The Elder Scrolls Online

Our Nick catalogued the many launch faults of Zenimax’s more-deserving debut in his Elder Scrolls Online review. But its biggest problem, to my mind, was the pervading sense of impermanence so at odds with Skyrim. Any mark you made on Tamriel was soon buffed out – preemptively reset for the next hero to come along.

A new year will bring far-reaching “freedom and sandbox-style elements” to the MMO, however. The long-talked-about justice system will touch down on test servers in January – and the blessed lives NPCs have been living will come to an end.

The justice system will be phased in across a couple of updates.
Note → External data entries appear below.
We ran PBE0-D3(BJ) on the gas-phase reaction YCl2 → YCl + Cl and found that its Y-Cl internuclear distance to the outgoing ligand in the undissociated reactant is 2.416 Å, its total Wiberg-Mayer bond order to the dissociating ligand is 1.00, its relaxed force constant of the cleaved bond, before cleavage is 193 N/m, its Bader charge of the leaving ligand in the reactant is -0.74 e and its unrelaxed electronic dissociation energy is 497 kJ/mol.

When the gas-phase reaction YCl3 → YCl2 + Cl is calculated with PBE0-D3(BJ), the Y-Cl internuclear distance to the outgoing ligand in the undissociated reactant is 2.431 Å, the total Wiberg-Mayer bond order to the dissociating ligand is 0.94, the relaxed force constant of the cleaved bond, before cleavage is 194 N/m, the Bader charge of the leaving ligand in the reactant is -0.72 e and the unrelaxed electronic dissociation energy is 514 kJ/mol.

{"compound": "amorphous Si3N4 with 4.3 NH2 and 4.3 NH per nm²", "system": "(cyclopentadienyl)trimethoxohafnium adsorbed on a full inhibitor layer of acetic acid (bound by AcOH + NH2* → C2H3O2* + NH3; 4.3 per nm²), 1.16 nm² cell", "method": "r²SCAN+rVV10", "remark": "one patch of a glass that a learned potential made; the slab has a lower form", "nearest-neighbour distance from the molecule's Hf to inhibitor O [angstrom]": 2.48, "precursor Hf height relative to the top of the undisturbed layer (highest heavy atom) [angstrom]": 1.0, "total Bader charge of the adsorbed molecule [e]": -0.01}
{"compound": "amorphous SiO2 with 4.1 OH per nm²", "system": "HfCl4 adsorbed on a full inhibitor layer of acetic acid (bound by AcOH + OH* → C2H3O2* + H2O; 3.4 per nm²), 1.45 nm² cell", "method": "r²SCAN+rVV10", "remark": "one patch of a glass that a learned potential made; the slab has a lower form", "nearest-neighbour distance from the molecule's Hf to inhibitor O [angstrom]": 2.26, "precursor Hf height relative to the top of the undisturbed layer (highest heavy atom) [angstrom]": -0.5, "total Bader charge of the adsorbed molecule [e]": -0.06}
{"compound": "cubic potassium nickel fluoride K₂NiF₆", "space_group": "Fm3̄m", "method": "HSE", "calculated band gap [eV]": 4.19}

First-principles data

When K<sub>2</sub>Li<sub>2</sub>NpS<sub>4</sub> [C2/m, #12] is calculated with r²SCAN, the mean Bader charge (K) is 0.83 e, the mean Bader charge (Li) is 0.87 e, the mean Bader charge (Np) is 2.04 e and the mean Bader charge (S) is -1.36 e.

When the 189Os Mössbauer spectrum of K3Cd2OsO6 [C2/m] is calculated with r²SCAN, the isomer shift against a source of ¹⁸⁹Ir (Os) is -0.12 mm/s.

We ran r2SCAN+rVV10 on C<sub>10</sub>H<sub>11</sub>BrN<sub>4</sub> [P-1, #2] and found that its elastic constant (C24) is -2.8 GPa, its elastic constant (C25) is 2.3 GPa, its elastic constant (C26) is -2.0 GPa, its elastic constant (C34) is -6.4 GPa, its elastic constant (C35) is 1.9 GPa and its elastic constant (C36) is -1.8 GPa.

When the Mössbauer signal from 121Sb nuclei in La<sub>2</sub>Pd<sub>5</sub>Sb<sub>3</sub> [Cmc2<sub>1</sub>, #36] is calculated with r²SCAN, the mean isomer shift against InSb is 1.67 mm/s.

When Zr2CoCuGe2 [P3m1] is calculated with r²SCAN, the interband ε2 (3 eV) is 16 and the interband ε2 (5 eV) is 12.

When Bi<sub>3</sub>(O<sub>2</sub>)(PO<sub>4</sub>)<sub>3</sub> [C2, #5] is calculated with r2SCAN shifted to the HSE06 gap, the refractive index at long wavelengths is 1.82, the electronic permittivity is 3.32, the refractive index at 589 nm is 1.85, the birefringence at long wavelengths is 0.078, the birefringence at 589 nm is 0.082 and the Abbe number is 43.

When YInSe<sub>3</sub> [R3m, #160] is calculated with r2SCAN+rVV10, the bulk modulus is 36 GPa.

When YCo<sub>2</sub>Si<sub>2</sub> [I4/mmm, #139] is calculated with r²SCAN, the nearest neighbours (Co–Si) is 2.25 Å and the nearest neighbours (Y–Si) is 3.00 Å.

We ran r²SCAN on Zr2Ni6Zn [P-3m1] and found that its electrons per atom (filled shells, Zr 4d) is 3.2, its band centre from the Fermi level (filled shells, Zr 4d) is -2.68 eV, its electrons per atom (filled shells, Ni 3d) is 8.9, its band centre from the Fermi level (filled shells, Ni 3d) is -2.05 eV, its electrons per atom (filled shells, Zn 3d) is 9.9 and its band centre from the Fermi level (filled shells, Zn 3d) is -7.40 eV.

We ran r2SCAN+rVV10 on TlCuTcBr<sub>6</sub> [P312, #149] and found that its formation energy is -0.57 eV per atom.

We ran r2SCAN+rVV10 on Na<sub>2</sub>PdCl<sub>5</sub> [Cmcm, #63] and found that its unscreened plasma energy of free electrons is 2.35 eV, its least unscreened plasma energy over polarisations is 0.10 eV, its lowest plasmon is 2.58 eV, its interband onset is 7.82 eV, its width of clear window above plasmon is 5.24 eV and its sunlight absorbed by an opaque piece is 67 %.

When CePrO<sub>2</sub>Te [I4mm, #107] is calculated with r²SCAN, the electron effective mass is 2.10 electron masses.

The first will introduce Skyrim-style PvE mechanics – the ability to steal from vendors, pickpocket and murder NPCs, and have a sense of right and wrong bludgeoned into you by nearby guards.
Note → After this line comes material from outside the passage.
With BLYP, we obtain for CdZn₃O₄ [P3m1, #156] (remark: doubtful: it includes the strain energy of another functional's geometry) an E_f of -1.57 eV/atom. Calculations on Na₄Ga₄SSe₇ [P3m1, #156] with DFT-r2SCAN yield a near-Fermi-level density of states (DOS, window half-width ≈ 0.4 eV) of 0.814 states/eV per atom. Calculations on Sr₂ZrTiO₆ [P4/mmm, #123] with DFT-PBEsol yield a unit cell dimension a of 5.664 Å, a unit-cell parameter c of 4.041 Å, a volumetric mass density of 5.255 g/cm^3 and a mean distance to the closest neighbouring atom of 2.142 Å. With PBE+U, we obtain for LiMnZrF7 [Cmcm] a unit cell dimension a of 6.799 Å, a length of lattice vector b of 10.59 Å and a unit-cell parameter c of 8.214 Å. Calculations on GeO2 [C2221] (+1% biaxial strain in the (001) plane) with DFT-PBEsol (remark: doubtful) yield a harmonic mean of the directional hole effective masses of 4.059 mₑ. With PW91, we obtain for GeHfO4 [P-6m2] a conduction-band effective mass of 0.95 mₑ. Calculations on Mg₂SnTe₃ [Immm, #71] with MACE-MPA-0+D3(BJ) (machine-learned potential) yield a bulk modulus of 46 GPa. Calculations on Tl2AuCuO2 [C2/m] with DFT-PBEsol yield an E_f of -0.37 eV/atom. With PET-OMat-S (machine-learned potential), we obtain for Fe8Co7Ni [P4/mmm] (-3% biaxial strain in the (001) plane, other dimensions held) a strain energy of 18.14 meV atom⁻¹ and a ⟨σ∥⟩ (tension positive) of -4.998 GPa. With DFT-PBE, we obtain for La₂ZrN₂S₂ [P-6m2, #187] a cell volume per atom of 20.7 Å³/atom. Calculations on Rb₃MnGe₂O₇ [C2/c, #15] with PBE+U yield a unit cell dimension a of 9.031 Å, a length of lattice vector b of 18.38 Å, a unit-cell parameter c of 7.232 Å and a conventional unit-cell parameter β of 122.9 deg. Calculations on TaLiS2 [P63/mmc] with DFT-PBE yield a cell volume per atom of 18.8 Å³/atom.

That update will be rolled out to the PTS in January, and involve “huge updates to the very fundamentals of the game”. It sounds like proper Elder Scrolls is the model – townspeople will be considered neutral and attackable, and items previously taken for free will be marked as already-owned and need to be stolen.

Fences throughout the world will take stolen goods off your hands – but bounties will follow you around, so you’ll have to dodge the authorities to sell on your ill-gotten stuff.

PvP bounty-collecting will come at a later date, when Zenimax are convinced they’ve laid the concrete right.

“As most of you know, PvP is by its very nature extremely difficult to predict,” said game director Matt Firor. “We want to have a stable system in place to build on before we add more unpredictable elements.

“It’s going to be a lot of fun, and we just need to make sure that we phase it in carefully to ensure the best experience for everyone.”

Update 6 will also incorporate the finished version of ESO’s post-level 50 Champion progression system. The Imperial City’s PvP area has been postponed in the meantime.

In the same blog post, Firor lists everything Zenimax have added and rewritten in The Elder Scrolls Online since release.

“This is the way online games like this work: the game you launch is a starting point that inevitably evolves over time,” he said. “We’ve done so much since launch, in fact, that we’ve sometimes run the risk of doing too much and disrupting your play routines or character builds with the frequent changes.”

Any of you lot pottering about Tamriel atm? How’s the place holding up?